LACONIA - Invisible fences won't be enough in Laconia for dog owners if a proposed new city ordinance is adopted. Dog owners will need to either set posts and cross rails, or tether Fido if they want to leave him unattended.

The issue came to the forefront in early July after Marc Burrell, a resident of Warren Street, spoke at a City Council meeting.

He told the council that while walking his leashed dog, he passed a property equipped with an invisible fence, which work by delivering a warning sound, followed by an electric shock via a transmitter collar when a dog crosses the boundary line. The unrestrained dog ran through the electric fence and attacked his dog.

Burrell said he owns an American Staffordshire terrier, more commonly known as a pit bull, and told councilors that he was concerned that if his dog defended itself, it would only add to the misconceptions about the breed.

"Nine times out of 10 if something happens, the pit bull is going to get the blame," Burrell said.

Current city ordinance requires dogs either be leashed or "within an enclosure" whenever the animal is not on the property of the owner.

Stressing that any proposed language was not "cast in stone," City Manager Scott Myers said based on the recommendations of the Council's Government Operation and Ordinance Committee the framework being suggested is a two-pronged approach.

If owners are not physically outside with their dog on their own property, the animal needs to be restrained via hardscape, whether fenced in or tethered.

The first violation would subject the dog owner to a fine. If the dog leaves the yard again, the owner would be required to tie up the dog or restrain it with a physical fence in the future.

When the council was discussing the issue, a comment by Laconia Police Lt. Michael Finogle, a former K-9 handler, suggested that even a substantial fence is no deterrent to a determined dog, noting he's witnessed dogs hurdle a 6-foot-tall fence.

Jodie Leclerc of Laconia, who was walking her boyfriend's black Labrador-pit bull mix on the WOW recreational trail in the city said she didn't have a problem with the proposed ordinance.

"In a busy residential area, it is a good idea to make sure your dog is secured. And it has a lot to do with your dog's attitude," she said.

Gesturing toward Fordy, her boyfriend's dog, she said he is fond of people but not always enthusiastic about other dogs. When outside he is either leashed, or tethered when he is at home.

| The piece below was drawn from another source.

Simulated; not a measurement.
{"formula": "MgCo3MnO8", "space_group": "C2", "property": "relaxed structure and formation energy", "method": {"name": "r²SCAN+U (U = 2.3 eV on Co and 1.7 eV on Mn)", "program": "dft", "known_error": "On oxides and halides with a U in our tests, it missed measured formation enthalpies by 0.03 eV per atom and volumes by 1% on average. Its competing phases and elements may have used one too. Put on one zero, their energies agreed within 0.13 meV per atom in nine of ten, but about one magnetic run in fifty ended in another state."}, "notes": ["A learned potential took the relaxation's first steps, and DFT finished it. No distortion of lower symmetry was looked for, except any that an order of spins or orbitals brings, so the crystal may be unstable against one.", "The hull is built from a list of measured and predicted phases of these elements, in the same method. Most of those were relaxed by a learned potential and then loosely by DFT, which in a few left the potential's cell as it was.", "The energies of the metals with a U, and of O₂, F₂ and Cl₂, each have a shift that is fitted to measured formation enthalpies.", "A label such as Co1 counts that element's sites, in the structure's order.", "The formation energy is relative to hcp Mg, Co's fitted energy, Mn's fitted energy and O₂'s fitted energy.", "The relaxed crystal is itself among the listed phases, one from the Materials Project.", "Its gap is called direct or indirect in the zone of the magnetic cell, which is twice as large as the crystal's primitive cell and folds its bands.", "In our tests on oxides, the gap in r²SCAN with a U missed measured ones by 0.5 eV on average, and was about as often too wide as too narrow.", "r²SCAN+U can choose the wrong magnetic order, or give one to a crystal that really has none."], "caution": "Some of these results are doubtful; see the notes after them.", "values": {"formation_energy_eV_per_atom": -1.545, "energy_above_hull_meV_per_atom": 79, "band_gap_eV": 1.36, "gap_is_direct": true, "least_direct_gap_eV": 1.36, "density_g_per_cm3": 4.8, "volume_Å3_per_atom": 10.21, "magnetic_order": "antiferromagnetic", "kind_of_order_is_decided_in_this_method": true, "net_moment_μB_per_formula_unit": 0.0, "dimensions_of_bonding": 3, "is_polar": true, "nearest_neighbours_Å": {"Co–O": 1.85, "Mn–O": 1.88, "Mg–O": 2.08}, "neighbours": {"Mg": "6 O (2 at 2.08, 2 at 2.12 and 2 at 2.20 Å) [MgO₆ octahedron, angles 78 to 102°]", "Co1 and Co2": "6 O at 1.85 to 1.92 Å [CoO₆ octahedron, angles 84 to 102°]", "Mn": "6 O (2 at 1.88, 2 at 1.91 and 2 at 1.92 Å) [MnO₆ octahedron, angles 84 to 98°]", "O1 and O4": "2 Co at 1.90 to 1.92 Å, 1 Mn at 1.91 to 1.92 Å and 1 Mg at 2.08 to 2.20 Å", "O2": "3 Co at 1.90 Å and 1 Mg at 2.12 Å", "O3": "2 Co at 1.85 and 1.87 Å and 1 Mn at 1.88 Å"}, "shortest_distances_of_other_pairs_Å": {"Mg–Co": 2.56, "Co–Mn": 2.75, "Co–Co": 2.77, "Mg–Mn": 3.67}, "lowest_mixture_of_other_formulas": [{"formula": "Co3O4", "space_group": "Fd-3m", "share_of_atoms": 0.419, "formation_energy_eV_per_atom": -1.309, "structure_is_from": "the Materials Project"}, {"formula": "Mg2Mn3O8", "space_group": "R-3m", "share_of_atoms": 0.333, "formation_energy_eV_per_atom": -2.27, "structure_is_by_analogy": true}, {"formula": "MgCo2O4", "space_group": "Fd-3m", "share_of_atoms": 0.179, "formation_energy_eV_per_atom": -1.78, "structure_is_from": "the Materials Project"}, {"formula": "O2", "share_of_atoms": 0.068}], "energy_above_that_mixture_meV_per_atom": 79}, "structure": {"cell": {"a": 9.68, "b": 5.608, "c": 6.811, "beta": 134.11}, "sites": [["Mg", "2a", 0, 0, 0], ["Co", "2b", 0, 0.7515, 0.5], ["Co", "4c", 0.2395, 0.496, 0.4756], ["Mn", "2b", 0, 0.2427, 0.5], ["O", "4c", 0.0661, 0.2331, 0.2936], ["O", "4c", 0.0677, 0.7589, 0.2967], ["O", "4c", 0.1788, 0.9928, 0.7047], ["O", "4c", 0.1841, 0.4975, 0.6942]], "relaxed_in": "r²SCAN+U (U = 2.3 eV on Co and 1.7 eV on Mn)", "before_relaxation": {"source": "a calculated one from the Materials Project", "space_group": "C2", "cell": {"a": 9.777, "b": 5.675, "c": 6.924, "beta": 134.4}, "sites": [["Mg", "2a", 0, 0, 0], ["Co", "2b", 0, 0.7496, 0.5], ["Co", "4c", 0.2393, 0.494, 0.4755], ["Mn", "2b", 0, 0.241, 0.5], ["O", "4c", 0.066, 0.2312, 0.2933], ["O", "4c", 0.067, 0.7571, 0.2973], ["O", "4c", 0.1807, 0.989, 0.7048], ["O", "4c", 0.1859, 0.4967, 0.6948]]}}, "notes_on_the_results": {"notes": ["Through its 6 O, Mg shares faces with 2 Co, and corners with 8 Co and 4 Mn. Through its 6 O, Co1 shares edges with 4 Co and 2 Mn, and corners with 4 Mg. Through its 6 O, Co2 shares a face with 1 Mg, edges with 4 Co and 2 Mn, and corners with 2 Mg. Through its 6 O, Mn shares edges with 6 Co, and corners with 4 Mg.", "Another structure of this formula, one from the Materials Project in space group Cm, lies 11 meV per atom below the crystal. That structure has a formation energy of −1.556 eV per atom and 10.1 Å³ per atom, and is listed with 13 atoms in its primitive cell. On its own mesh of k-points, that structure's gap is 1.4 eV in r²SCAN+U (a full calculation may find another magnetic order, and a gap that differs by about 1 eV).", "Occupations of the d shells' natural orbitals, out of 1 for each spin, with U = 2.3 eV on Co and 1.7 eV on Mn: Co1, majority 1.00 × 3, 0.57, 0.55 and minority 1.00, 0.99, 0.42, 0.38, 0.17; Co2, 0.99 × 2, 0.98, 0.35, 0.34 in both spins; Mn, majority 0.99 × 3, 0.50, 0.49 and minority 0.33, 0.32, 0.12, 0.11 × 2.", "The electrons with a U may settle in several states, and this is the lowest that a search found in this cell."]}, "run_times": {"relaxation_and_ground_state": ["The learned potential PET-OMat, first guess at the structure, which DFT may not use (13 atoms): 8 s on 4 vCPUs (Intel Xeon).", "r²SCAN+U single point, 20 runs: from 14 s (13 atoms, 4×4×4 k-mesh, light settings) to 74 s (13 atoms, 4×4×4 k-mesh, spin-polarised) on 4 vCPUs (AMD EPYC), summing to 15 min.", "r²SCAN+U single point, 15 runs (spin-polarised): from 14 s (26 atoms, 24 k-points, light settings) to 61 s (26 atoms, 160 k-points) on 16 vCPUs (AMD EPYC), summing to 7.9 min.", "r²SCAN+U search for the lowest filling of the orbitals, 3 runs (spin-polarised, light settings): from 45 s (26 atoms, 12 k-points) to 13 min (13 atoms, 18 k-points) on 4 vCPUs (AMD EPYC), summing to 17 min.", "r²SCAN+U relaxation, 3 runs (13 atoms, spin-polarised): from 16 s (4×4×4 k-mesh, 6 steps) to 5.4 min (256 k-points, 26 steps) on 16 vCPUs (AMD EPYC), summing to 6.2 min.", "r²SCAN+U single point with band energies, 3 runs (26 atoms, 160 k-points, spin-polarised): from 53 s (bands at 24 k-points) to 1.9 min (bands at 154 k-points) on 16 vCPUs (AMD EPYC), summing to 3.9 min.", "Together these used 6.9 vCPU-hours."]}}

Leclerc, who has worked for Homeward Bound Professional Animal Care based in Gilford for the past two years, said she visits clients' homes throughout the Lakes Region to walk their dogs.

"It's our responsibility to keep the dog safe and secured," she said, explaining that even when pet owners ask that their dogs be allowed to romp free, they never unleash them.

"It's all about the safety of the dog and people," she said.

Some say the issue points to the need for a dog park, a fenced area where people could go and safely exercise their dog and allow them to interact with their counterparts and give owners a chance to socialize.

"It would be nice to have more dog-friendly places to go," Leclerc said.

Josie Nevers of Laconia, who was out walking her pug, Lily, said while her dog adores people, as she has aged she has shown some signs that she might not be so fond of other dogs.

"You never really know what a dog's attitude is going to be, so we took it upon ourselves to put in a fence and make a safe environment," she said.

"It's really up to the owners to be responsible."

Mitchell Municipal Group, which serves as Laconia's legal counsel, will be asked to draft language for a new ordinance that will then come back before the full council for a first reading. If the council endorses the measure, it will be referred to a public hearing. After hearing residents' comments, the council could approve a second reading and vote on the ordinance in the same meeting.

Burrell, 57, said he doesn't think it's unreasonable to require dog owners to be responsible for their pets. He says he should be able to walk Titan without having to be hypervigilant about loose dogs looking to mix it up with his 57-pound dog. "That's my mission to change that. I'm starting small with the city of Laconia but would like to see it become a blanket policy statewide," he said.